*WHAT TO WORK ON*:
**a)** Quote, in order, every sentence in the given passage that contains the abbreviation "GTC".
**b)** According to the given passage, what is the wattage of the single PSU mentioned with "4 TB/s total bandwidth"?

*GIVEN PASSAGE*:
------------------------------

Clocks would certainly be much higher than a 3080. Wouldn't be surprised if it was around a 2.7-2.8Ghz actual boost clock.

I'd guess something roughly like 25-30% better than a 3090, in turn being like 40% better than a 3080.
 
"Going to be interesting to see RT/ML performance... "
Indeed! Also wondering if the new cache subsystems will add Hopper-like async transfers between (caches, shared.mem) and gpu main mem. If not, bandwidth-limited compute kernels might do better with that full-fat 912.4 GB/s bandwidth of el cheapo 3080/12. Running 4 x 3080/12 at (cpu base clock, +400 on mem)... easy way to get 4 TB/s total bandwidth on a single 1600W PSU.
 
apparently the reveal will be at GTC next month on September 20
In Gaming, our partners and ecosystem are responding to a sudden slowdown in consumer demand and correcting channel inventory. Still, the fundamentals of gaming are strong. We’ll get through this over the next few months and go into next year with our new architecture. I look forward to telling you more about it at GTC next month.

I look forward to next month’s GTC conference, where we will share new advances of RTX reinventing 3D graphics and gaming.

NVIDIA CEO - Jensen Huang (Q2 2023 Earnings Call)
 
This wording worries me greatly from a pricing perspective:

And it (Ampere) remains the best GPUs in the world, and it will be very successful for some time. However, we do have exciting new next-generation coming and it’s going to be layered on top of that.

That sounds to me like Ampere will be sticking around and Ada will be priced above it. I hope I'm being overly pessimistic there.

------------------------------

*ENTRIES SHOWN*:
{"compound": "Co2Al5", "space_group": "P63/mmc", "method": "r²SCAN", "remark": "metallic, and in good metals electrons carry most of the heat", "bulk over shear modulus": 1.47, "longitudinal sound speed [km/s]": 7.72, "transverse sound speed [km/s]": 4.61, "mean sound speed [km/s]": 5.11, "Debye temperature [K]": 639, "minimum lattice thermal conductivity [W/(m K)]": 1.7, "observed": "Debye temperature = 601 K (single crystal, calorimetric, relaxation calorimetry)"}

Computed values

According to PBEsol, Nb6NiGa [Pm-3] has an atomic volume of 16.3 Å³ per atom.
At the LDA level, Ca2 Cu1 P2 Pd1 [P-6m2] (biaxial ε∥ = +1%, (0001) plane) shows an atomic volume of 18.4 Å³ per atom.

Calculated properties

vacant O site near the boundary between non-crystalline ZrO2 and non-crystalline Al2O3, 0.1 Å into the amorphous Al2O3 from interface 1, at a site bonded to 1 Al + 2 Zr by HSE (remark: one site in one model; the glass itself may hold the carrier; the defect moves or rebonds away from this site; a lower structure may be missing; this method missed its lab check) -> thermodynamic transition level ε(+2/+1) relative to the valence band maximum of amorphous ZrO2 4.51 eV, trap level (+2/+1) below EC of a-ZrO2 0.56 eV, thermodynamic transition level ε(+2/+1) relative to the valence band maximum of amorphous Al2O3 4.55 eV, trap level (+2/+1) below EC of a-Al2O3 0.89 eV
First-principles data

crystal	symmetry	case	functional	result
Hf2TaS3Te3	Cm	2D form, 2 layers	HSE06+D3(BJ)	theoretical bandgap energy 0.00 eV
SrAuIn	Pnma	(010) surface, 7.1 Å film	DFT (PBEsol)	DOS near EF (about ±0.2 eV) 0.815 states/eV per atom
W4Ag	I4/m	-	r2SCAN meta-GGA	DOS near EF (about ±0.4 eV) 0.746 states/eV per atom
double perovskite Sr2ScSbO6	P21/c	(0 1 0)-oriented surface, 5.7 Å film	r2SCAN+rVV10	theoretical bandgap energy 3.04 eV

Tl6Al5GaS3Se9 (space group No. 157) was studied in r2SCAN+D3(BJ), where its enthalpy of mixing ΔH_mix from the P3m1 end members Tl2Ga2SSe3 and Tl2Al2SSe3 equals -2.861 meV atom⁻¹.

{"formula": "MgHgZn₂S₄", "sg": "R3m", "xc": "r2SCAN meta-GGA", "volume [Å³ per atom]": 21.8}
{"formula": "Hg2CdSTe2", "sg": "Cm", "case": "on the lattice of Hg2ZnSTe2", "xc": "r2SCAN meta-GGA", "mean distance to the nearest neighbour [Å]": 2.590, "mean distance from the Cd site to its first shell of neighbours [Å]": 2.480}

------------------------------

*SOLUTIONS IN ORDER*:
**a)**
- apparently the reveal will be at GTC next month on September 20
- I look forward to telling you more about it at GTC next month.
- I look forward to next month’s GTC conference, where we will share new advances of RTX reinventing 3D graphics and gaming.

**b)** 1600W